A CEO’s strategic focus is key to where the business has been and where it is going. Investors take interest in companies that have a vision for future growth based on a well-developed industry expertise. Note that investors value specialists, and a CEO’s strategy needs to be rooted in that industry expertise. The CEO and company must have a proven program to manage product development, customer relationships, and intellectual property, creating appropriate barriers to current and future competition. In short, the CEO and company strategy will be of primary interest to an investor.

From an equity or debt fund’s perspective, it is not difficult to assess a CEO’s focus. An executive’s business plan is the first place to start. That plan should include a description of where the company has been and where it is headed, including products and addressable markets. It should be clear to the investor how the CEO has driven the company’s success through his/her strategy. An evaluation of the company’s historic and forecast financial performance provides the true test.

Confidence

When investors first meet a CEO, they expect to hear a cohesive description of the business, it’s history, and it’s outlook. And, investors want to hear this from a confident and articulate CEO. Demonstrating passion about the business and a sense of urgency around its growth opportunities are critical. In a recent interview, Adam Bryant of the New York Times told Knowledge@Wharton that “Passion and curiosity … really refers to a deep sense of engagement with the world – a questioning mind.” Confidence can be further communicated through examples of the CEO’s historic persistence in achieving the best possible results for the company.

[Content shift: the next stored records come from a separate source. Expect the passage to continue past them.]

| Crystal | Symmetry | System | Method | Remark | Result |
|---|---|---|---|---|---|
| gaseous pentamethylcyclopentadiene (C5Me5H) | - | C atom (bonded to 3 H and C; C-C 1.53 Å), molecule in vacuo | r2SCAN+rVV10 | - | d_C-H 1.09 angstrom |
| α-quartz SiO2(0001) with 9.7 geminal silanols per nm² | - | surface Si atom (bonded to 3 O, and to F of the adsorbate; 1.1 Å below the adsorbate-free surface's top heavy atom) beside reacted F2 (split into FHO (with OH from the slab, with no bond to the surface) and F (on Si)), coverage 0.70 per nm² | r2SCAN ΔSCF on r2SCAN+rVV10 geometries | its lab check passed, but had no case like this; other products may be lower | Si 2p3/2 core-electron binding energy (CEBE) from the adsorbate-free substrate's vacuum level on a scale anchored to one measured line 109.18 eV; silicon 2p3/2 core-electron binding energy shift (ΔCEBE) from the same level in the substrate 0.49 eV; initial-state contribution to the substrate-referenced silicon 2p3/2 binding-energy shift 0.15 eV; final-state term of ΔE_B(Si 2p3/2) relative to the substrate peak 0.34 eV |
| TaSnS2 | P6_3/mmc | crystal structure from r2SCAN | LAK + Boltzmann transport with a constant mean free path | the same calculation in r2SCAN missed its lab check; may not be converged; so anisotropic that a polycrystal's value can lie far from the mean | initial slope dρ_H/dB of the ordinary Hall resistivity for B ∥ a at 295 K (negative if electron-like) 3.41 ×10⁻¹⁰ m³/C; ordinary Hall resistivity per unit field ρ_H/B at 295 K for weak B along c (negative for electron-like conduction) -1.79 ×10⁻¹⁰ m³/C; ordinary R_H at 295 K (low-field limit, directional average, negative if electron-like) 1.68 ×10⁻¹⁰ m³/C |
| the reaction CH2C(C)C(CH)CH2* → CH2C(C)C(C)CH2* + H* on Ru(10-15) | - | - | optB88-vdW//rev-vdW-DF2 | the same calculation in rev-vdW-DF2 missed its lab check | intrinsic activation energy of the surface step, from the adsorbed reactant 0.42 eV |
| AlN | - | V_Al defect, global-minimum configuration found for each charge state | r²SCAN | not checked against measurements | transition level ε(2-/3-) measured from the VBM 2.38 eV; pressure derivative of the (-2/-3) level position above the valence-band maximum 9 meV/GPa; shift per unit pressure of the (-2/-3) trap depth measured from the conduction band edge, E_C − E_T 33 meV/GPa |
| bare m-HfO2(-111) | - | reaction MoF6 → MoF5* + F* (dissociative adsorption), periodic surface cell, 1.31 nm² | transition-state theory on r2SCAN+rVV10 | this method missed its lab check on barriers; a higher saddle may lie on the way; a lower path may exist; the saddle covers only a later part of the step | log10 of the rate constant in s⁻¹ from the start of the path at 100 °C 3.0; log10 of the rate constant in s⁻¹ from the start of the path at 200 °C 4.8; log10 of the rate constant in s⁻¹ from the start of the path at 300 °C 6.1; log10 of the rate constant in s⁻¹ from the start of the path at 400 °C 6.9 |
| gaseous VBr | - | name: vanadium monobromide | ωB97X-D3(BJ) | - | zero-point energy 0.019 eV; harm. freq. 308 cm^-1 |
| amorphous InGaZnO4 of low density (5.53 g/cm³) | - | O atom (bonded to 2 In and 1 Zn at 1.90 to 2.07 Å), defect-free, quenched sample 8 | LAK on r2SCAN geometries | such values missed their lab check; a learned potential made the glass | ¹⁷O QCC (C_Q) 4.82 MHz |
| ScAl3 | Pm-3m | freestanding 1.18 nm (111) film, slab of 5 atomic layers, ordered F adlayer (3.5 atoms/nm²) on the top surface | PBEsol on rescaled r2SCAN geometries | - | DOS at E_F per conductor atom 0.457 states/(eV atom) |
| TaSi2 | P6_222 | Cu diffusing by the vacancy mechanism, on the Si sublattice, in a pair with one Si vacancy | RPBE on r2SCAN geometries | not checked against measurements | solute–vacancy binding energy (positive = attractive) -0.11 eV |
| silicon-doped HfO2 in the polar Pca2_1 phase, Si on 6.25% of cation sites | - | film constrained in plane to the (001) net of the polar phase, biaxially strained by -2%, own lowest-energy orientation, alloy modeled by one Hf30Si2O64 SQS | HSE06 on r2SCAN+rVV10 geometries | not checked against measurements | calculated E_gap (counting any defect levels) 5.96 eV |
| gaseous B(OMe) | - | name: methoxoboron | B2GP-PLYP-D3(BJ)//ωB97X-D3(BJ) | not checked against measurements | VIE 9.15 eV; first adiabatic ionization energy 8.82 eV |
| the aqueous cleavage of the Si-O bond of Si(OH)F2-OSi(OH)3 (a cluster model of SiO2) by water (helped by H3PO4) | - | 3 further explicit waters, etchant at 1 mol/L, an alternative to the lowest path found, associative path | LC-ωPBE-D3(BJ)/SMD//B3LYP-D4 | this method missed its lab check | ΔG‡(25 °C, largest rise from reactants or any earlier minimum) 61.6 kJ/mol |
| amorphous Si40C44H60 (SiC:H, [H] = 42 at.%) | - | reaction Si-C + H2 → Si-H + H-C of one molecule with one Si-C bond, at one 1.97 Å bond picked for a low transition state, with the attacked Si bonded to 3 C and 1 Si, and the leaving C to 2 H and 2 Si at angles of 103°, 110° and 130° to the bond | PBE0-D3(BJ) on r2SCAN+rVV10 geometries | the same calculation in r2SCAN+rVV10 missed its lab check on reaction energies; the glass is a bond-switching model | ΔE_rxn (vs. free molecule + empty glass, negative = favourable) -0.52 eV |
| inner-sphere complex formation in water ([Al(H2O)6]³⁺ + F⁻ ⇌ [AlF(H2O)5]²⁺ + H2O) | - | - | ωB97M-V/SMD//B3LYP-D4 with 12 explicit outer waters plus a DLPNO-CCSD(T) correction found without them | the same calculation in ωB97M-V/SMD missed its lab check; the method's mean absolute error on like measurements is 2.3 log units | log10 of the complex formation constant at 25 °C 8.0 |
| regular Si-Si bond with added H near the interface of nitrided SiO2 on Si(001) | - | 1.2 Å on the silicon side of interface no. 1 | HSE | one site in one model; not checked against measurements | hydrogen binding energy at ε_F = ε_VBM(Si), taking interstitial H at a depth of 8.6 Å in Si as the reference (positive when binding is favourable) 0.89 eV; energy released on capture of an interstitial H atom from 8.6 Å inside the Si with the Fermi level midway between the VBM and CBM of Si 0.89 eV; E_bind w.r.t. interstitial H lying 8.6 Å into the Si (ε_F = E_CBM of Si, positive if exothermic) 0.82 eV |
| (110)-oriented rutile TiO2 with a bare surface | - | top Ti atom (originally bonded to 5 O) carrying 3 CF3COO (the surface has 3 H on its O atoms), 1.15 nm^2 surface supercell | r2SCAN+rVV10 | a state may be metastable; sensitive to the slab's thickness | Bader atomic charge of Ti 2.36 e; total Bader charge on the ligands -2.04 e; displacement of the Ti atom toward the vacuum 1.80 angstrom; shortest Ti–surface bond length 1.85 angstrom; number of bonds still linking the Ti atom to the surface 3 |
| amorphous Ga-Zn oxide (Ga:Zn = 5:1) | - | O atom (bonded to 3 Ga; 3.54 Å from the defect) at interstitial H (charge -1; as a hydroxyl; nearest metals Zn at 2.4 Å, Ga at 2.4 Å, Ga at 2.9 Å, Ga at 3.1 Å and Ga at 3.6 Å) | LAK on r2SCAN geometries | such values missed their lab check; a learned potential made the glass; metals trap two of the electrons, and in HSE06 such forms are almost never as stable as charge +1; includes a lasting rearrangement of the glass | ¹⁷O QCC (C_Q) 5.49 MHz |
| Si | - | Pt_i defect, global-minimum configuration found for each charge state | DD-r2SCAN | - | P_min (q = 0), lowest principal value of the elastic dipole tensor P_ij (P > 0 for expansion) 8.0 eV; middle principal value of the elastic dipole tensor P_ij at q = 0 (positive = expands the crystal) 8.9 eV; largest principal value of the elastic dipole tensor in charge state 0 (positive for lattice expansion) 8.9 eV |
| a-Ga2O3:O_i | - | where at net charge 0 the defect is a peroxide dumbbell, its two O ends bound to Ga at 1.97/1.98 Å and 1.94/1.95 Å respectively | HISS | a learned potential made the glass; not checked against measurements, and a related check on crystals missed; one site in one model | transition level ε(0/2-) measured down from the CBM 1.93 eV; transition level ε(0/2-) measured from the VBM 2.71 eV |
| surface dissociation of OH* to H* + O* on Mo(110) precovered by oxygen (8.0 atoms nm⁻²) | - | cell cross-section 1.12 nm^2 | rev-vdW-DF2 | this method missed its lab check on clean surfaces' barriers; the layer rearranges into a higher form than its reference, and a lower one may exist | intrinsic activation energy of the surface step, from the adsorbed reactant 1.12 eV; E_TS − E(separately adsorbed products) 1.74 eV; transition-state destabilisation relative to the clean surface, both energies referenced to the gas (positive = less stable) 0.70 eV |
| gas-phase reaction Mo(NtBu)2Cl2 → Mo(NtBu)2Cl + Cl | - | - | a collision-limit estimate on CCSD(T)//PBE0-D3(BJ) | not checked against measurements | log10(k∞,max/s⁻¹) at 200 °C -26.6; log10(k∞,max/s⁻¹) at 300 °C -18.9; log10(k∞,max/s⁻¹) at 400 °C -13.4 |
| Si in place of one Mo atom 0.6 Å below the Si-terminated Mo3Si(110) surface | - | - | r2SCAN+rVV10 on rescaled rev-vdW-DF2 geometries | the same calculation in rev-vdW-DF2 missed its lab check on pure metals | substitution energy of Si for Mo relative to bulk Si and bulk Mo 1.07 eV; ΔE_seg (this site minus the equivalent site at 4.1 Å depth) -0.09 eV |
| the aqueous cleavage of the Si-N bond of Si(NH2)(OH)2-NHSiH3 (a cluster model of silicon nitride) by acid hydrolysis with H3O⁺ | - | 3 further explicit waters, etchant at 1 mol/L, associative path | DLPNO-CCSD(T)/CBS//B3LYP-D4 plus ωB97M-V/SMD solvation | this method missed its lab check; in ωB97M-V/SMD it lies below a neighboring minimum, so is no barrier from that side | ΔG‡(TS2, H transfer) measured from the separated reactants at 25 °C 0.6 kJ/mol |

Many CEOs find it natural to be passionate about their business and it’s value. Their confidence, however, needs to extend to the persuasive when discussing their outlook for the business, innovation, product, and/or market. Investors are listening for this “reasoned confidence” that indicates that the business and it’s CEO are worthy of their time and investment. Of course, investors are also looking for financial results that support the CEO’s confidence.

Integrity

This term is often overused when employed as a synonym for “honesty” but, in the absence of honesty, an investor faces a risk of fraud. Fraud is one of those risks that is sometimes difficult to identify, even with the use of due diligence techniques such as background checks, personal references, and thorough financial analysis. So, honesty is a critical part of integrity, but other aspects are equally important.

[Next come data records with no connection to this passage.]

First-principles data

[PET-OMAD-S (machine-learned potential)] SbIn2P3 (P-6m2): minimum optical phonon frequency ω_min at the Γ point (imaginary modes negative) = 58.45 1/cm
[SevenNet-l3i5 (machine-learned potential)] orthorhombic PZT 50/50 (Pmm2): atomic volume = 14.1 Å³ per atom
[GW (G₀W₀@PBE)] galena (lead sulfide) (Fm-3m): calculated VBM–CBM gap = 0.79 eV; vs experiment: band gap = 0.41 eV (bulk)
[rev-vdW-DF2] monoclinic ZrSiP2I2 (Pm), at p = 0.5 GPa: atomic volume = 27.6 Å³ per atom
[LDA] thiospinel CuTi2S4 (Fd-3m), +1% (001) biaxial strain (remark: doubtful): density of states within about 0.4 eV of the Fermi energy = 0.449 states/eV per atom
[PBEsol] tetragonal MnFeNi (I4mm) (remark: not the ground state): magnetic moment = 1.25 μB/atom
[LDA] HfZrSe10, sheet, +0.5% biaxial strain in its plane: ΔE vs. the undeformed cell = 0.447 meV per atom, mean in-plane 2D stress (positive = tensile) = 0.450 N/m
[rev-vdW-DF2] monoclinic Ta2N2PF (Pc): density of states within about 0.4 eV of the Fermi energy = 0.292 states/eV per atom
[PBEsol] cubic titanium disilicide (Fm-3m): minimum optical phonon frequency ω_min at the Γ point (imaginary modes negative) = 187.9 1/cm
[PBE] Be3ZnO4 (Amm2), +1.5% uniaxial strain along [010]: calculated VBM–CBM gap = 3.50 eV
[PBE] TiAl2 (Cmmm), -3.6% biaxial strain in the (001) plane (remark: without LO-TO splitting): highest-frequency Γ mode without LO–TO splitting = 376 1/cm
[MACE-MPA-0+D3(BJ) (machine-learned potential)] CuBiAsCl (R3m), at 3 GPa: atomic volume = 24.1 Å³ per atom
[PET-OMat-S+D3(BJ) (machine-learned potential)] kesterite copper zinc germanium selenide: Voigt–Reuss–Hill shear modulus = 27.19 GPa, Young's modulus (Voigt–Reuss–Hill average) = 71.77 GPa, elastic stiffness c11 = 88.51 GPa, elastic stiffness c12 = 56.07 GPa, elastic stiffness c13 = 55.49 GPa, elastic stiffness c33 = 86.76 GPa
[PET-OMat-S+D3(BJ) (machine-learned potential)] hexagonal HfSiC2 (P6_3mc): formation energy per atom = -0.07 eV/atom
[revTPSS] hexagonal GaNbC2 (P6_3mc), at the lattice parameters of GaVC2: calculated VBM–CBM gap = 0.17 eV
[r²SCAN+rVV10] orthorhombic HfZrN (Cmmm), -0.8% (100) biaxial strain (remark: doubtful: it includes the strain energy of another functional's geometry): ΔE vs. the undeformed cell = 7.189 meV per atom
[HSE06@PBE] layered hexagonal aluminum nitride, -1.5% (10-10) biaxial strain: calculated VBM–CBM gap = 4.70 eV; vs experiment: unstrained AlN (2H, P63mc): band gap = 6.05 eV (direct)
[rVV10] monoclinic In4S3Te3 (C2/m), -2% (100) biaxial strain: atomic volume = 28.2 Å³ per atom
[LDA] trigonal InBP2 (P3m1): atomic volume = 17.4 Å³ per atom
[GW (G₀W₀@PBE)] tetragonal Rb2Mg2SbBi (P4mm): calculated direct band gap = 1.013 eV
[PBE] HfSnSeS3, isolated sheet, uniaxial strain of +1.6% in the sheet plane, transverse to the shortest primitive vector, no Poisson relaxation: conduction band minimum below the vacuum level = 6.21 eV
[r²SCAN+D3(BJ)-ATM] Al3P2As (Imm2): minimum optical phonon frequency ω_min at the Γ point (imaginary modes negative) = 118.5 1/cm, average high-frequency dielectric constant = 7.601, long-wavelength index of refraction (isotropic average) = 2.757
[LDA] orthorhombic TaCoAl2 (Fmmm): magnetic moment = 0.00 μB/atom
[PBE] bixbyite yttrium oxide, -1.5% (001) biaxial strain, out-of-plane dimension fixed: mean distance to the closest neighbouring atom = 2.236 Å, min. O–1NN distance = 2.231 Å, longest O–X distance (X = first-shell neighbor) = 2.333 Å
[PBE] ScCu2InO4 (P-3m1): elastic stiffness c33 = 324.3 GPa, elastic stiffness c44 = 18.54 GPa, Hill-averaged Poisson ratio = 0.358, longitudinal wave velocity of the polycrystalline aggregate = 5.835 km s⁻¹, transverse wave speed c_T in a polycrystalline solid = 2.744 km s⁻¹, Debye temperature (elastic) = 383.6 K
[PBEsol] rhombohedral AuAg2PdIn (R3m), -1.2% (0001) biaxial strain: atomic volume = 17.1 Å³ per atom
[PBEsol] orthorhombic Cs2Pb2Cl5Br (Cmmm), sheared by +3% between the [010] and [100] axes: ΔE vs. the undeformed cell = 0.312 meV per atom, shear stress τ = 0.095 GPa
[LDA (VWN)] cubic NbCo2 (Fd-3m): density of states within about 0.2 eV of the Fermi energy = 1.560 states/eV per atom
[MACE-MPA-0 (machine-learned potential)] rhombohedral Ga5NP2As2 (R3m): elastic stiffness c44 = 32.45 GPa, Hill-averaged Poisson ratio = 0.325, empirically predicted hardness H_V = 4.479 GPa, longitudinal wave velocity of the polycrystalline aggregate = 4.909 km s⁻¹, transverse wave speed c_T in a polycrystalline solid = 2.498 km s⁻¹, Debye temperature (elastic) = 306.7 K
[SCAN] hexagonal TaNi6Ge3Si3 (P-6m2) (remark: doubtful: the average over energy may be far from the value at the Fermi level itself, and can even change the other way): density of states within about 0.4 eV of the Fermi energy = 0.510 states/eV per atom
[rev-vdW-DF2] beta-tin selenide: lattice constant a = 4.264 Å, lattice parameter b = 11.76 Å, c-axis lattice parameter = 4.273 Å, mass density = 6.129 g/cm3, mean distance to the closest neighbouring atom = 2.741 Å, min. Sn–1NN distance = 2.741 Å; vs experiment: SnSe (Pnma): density = 6.18 g/cm³ (theoretical (fully dense) density)
[r2SCAN] trigonal Cd4SSe2Te (P3m1): minimum optical phonon frequency ω_min at the Γ point (imaginary modes negative) = 24.34 1/cm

For us, the trait more importantly involves applying a sense of “what’s right” in dealing with stakeholders fairly and transparently. This will include employees, customers and, broadly speaking, suppliers (including capital sources). When a CEO manages a company with integrity and demands the same from his team, the business has the ability to operate at peak efficiency under the leadership of the CEO and the culture he or she has established.

Even if the CEO leaves the organization in a merger or acquisition, the new management or investor can take comfort that the organization has an established culture of integrity. And, it’s not difficult to diligence the level of integrity in an organization, through background checks as well as interviews with both internal and external stakeholders.

Needless to say, these three general categories of characteristics are among many possessed by successful CEOs. What an investor is seeking will depend on its industry expertise and charter.